Date: 2004-07-13 15:35:00
Tags: spam
phishing scams
As you may have noticed, I pay careful attention to various kinds of spam and junk email that I get, including phishing scams. There has been a huge increase in phishing scams recently, notably targeted toward Citibank, eBay, and PayPal. They are easy to recognize, usually an unsolicited message from a trusted financial organization asking you to verify a bunch of personal details for some reason or another.

Although my various email filters are pretty good at stopping these before they reach my mailbox, occasionally they slip through. I usually breeze past the usual Citibank/eBay/PayPal ones, often stopping to marvel at how the phishers have become more and more clever in hiding their true intentions.

However, I recently received such a phishing scam purportedly from my own bank. Of course this was just like the others, with "Your account has been suspended" and "...involved with money laundering, illegal drugs, terrorism and various Federal Title 18 violations." But I was surprised to find that my personal reaction to this was much stronger than for the other ones I've received. Some tiny part of my brain was saying something like "what if it IS true?"

I quickly inspected the message and the URL on which it asked me to click actually went to some server in South Korea (although it appeared legitimate on the screen). I received this phishing message several days ago, and the phishing server is still online. Sure enough, going there in a browser produces a web page that exactly replicates the look and feel of my bank's usual login page. Entering login credentials there would post them back to the phishing server, letting somebody else log in to my accounts. Of course I didn't enter any info there.

Anyway, back to my personal reaction to this message. I'm now less surprised that people do fall for these scams, because receiving something from an organization that you trust with your money elicits a very different emotional response than say, a Citibank phishing scam (if you don't actually have a Citibank account). It was alarming, yet I knew it was fake. I did log in to my real bank account to make sure that they really didn't lock me out of my account.
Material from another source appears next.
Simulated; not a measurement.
{"formula": "CaInGaF6", "space_group": "P312", "property": "band gap under pressure", "method": {"name": "r²SCAN, from cells of slightly less and more volume with the shape and atoms relaxed, at 0 K", "program": "dft", "known_error": "In our tests of r²SCAN on nine mostly stiff crystals without moments, the gap's dE/d ln V was on average 1.0 eV from the measured one and its dE/dP 7 meV per GPa, though a soft crystal's error per GPa can be many times that."}, "notes": ["The remaining notes are on the crystal's structure and ground state.", "The gap of a halide in r²SCAN is typically 25 to 35% too narrow, by our tests."], "values": {"gap_slope_with_pressure_meV_per_GPa": -240, "gap_slope_with_log_volume_eV": 6.41, "least_direct_gap_slope_with_log_volume_eV": 5.86, "hydrostatic_bulk_modulus_GPa": 26.7}, "structure": {"cell": {"a": 5.667, "c": 5.632}, "sites": [["Ca", "1a", 0, 0, 0], ["In", "1d", "1/3", "2/3", 0.5], ["Ga", "1e", "2/3", "1/3", 0], ["F", "6l", 0.3794, 0.0661, 0.8098]], "relaxed_in": "r²SCAN", "starting_structure": "a calculated one from the Alexandria database"}, "ground_state": {"method": "r²SCAN", "program": "dft", "energy_above_hull_meV_per_atom": 69, "band_gap_eV": 4.13, "magnetic_order": "none"}, "notes_on_the_results": {"notes": ["With 2% less and more volume (steps of 0.02 in ln V), and the shape and atoms relaxed, the pressure changes by +0.56 and −0.51 GPa, which is a bulk modulus of 26.7 GPa. Each 1% of volume changes a by 0.06% and c by 0.88%.", "The r²SCAN gap changes by −128 meV when squeezed and by +128 meV when stretched, so dE/d ln V is 6.41 eV and dE/dP is −240.1 meV per GPa.", "The least direct gap changes by −117 meV when squeezed and by +117 meV when stretched, so its dE/d ln V is 5.86 eV and its dE/dP is −219.8 meV per GPa."]}, "run_times": {"this_property": ["r²SCAN relaxation in a fixed cell, 5 runs (9 atoms, 7×7×7 k-mesh): from 8 s (1 step) to 11 s (3 steps) on 16 vCPUs (AMD EPYC), summing to 44 s.", "r²SCAN single point with band energies, 3 runs (9 atoms, 4×4×4 k-mesh): from 11 s (bands at 41 k-points) to 12 s (bands at 40 k-points) on 4 vCPUs (AMD EPYC), summing to 35 s.", "Together these used 14 vCPU-minutes."]}}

I checked with my bank's web site and they already have this particular email listed as an example of a fake phishing message. However, since the phishing server is still online after 5 days, I submitted a report giving details of the compromised server.
I had a similar reaction to a PayPal one because a few days prior to receiving the email I had been trying to figure out if my old PayPal account had ever been properly activated, so had emailed their help desk. It took me a few minutes to realize that the phishing email had been sent to my work address, which I no longer use for personal web stuff (and hadn't used for PayPal).

I notified our sys-admin who sent out a renewed warning to staff about such emails.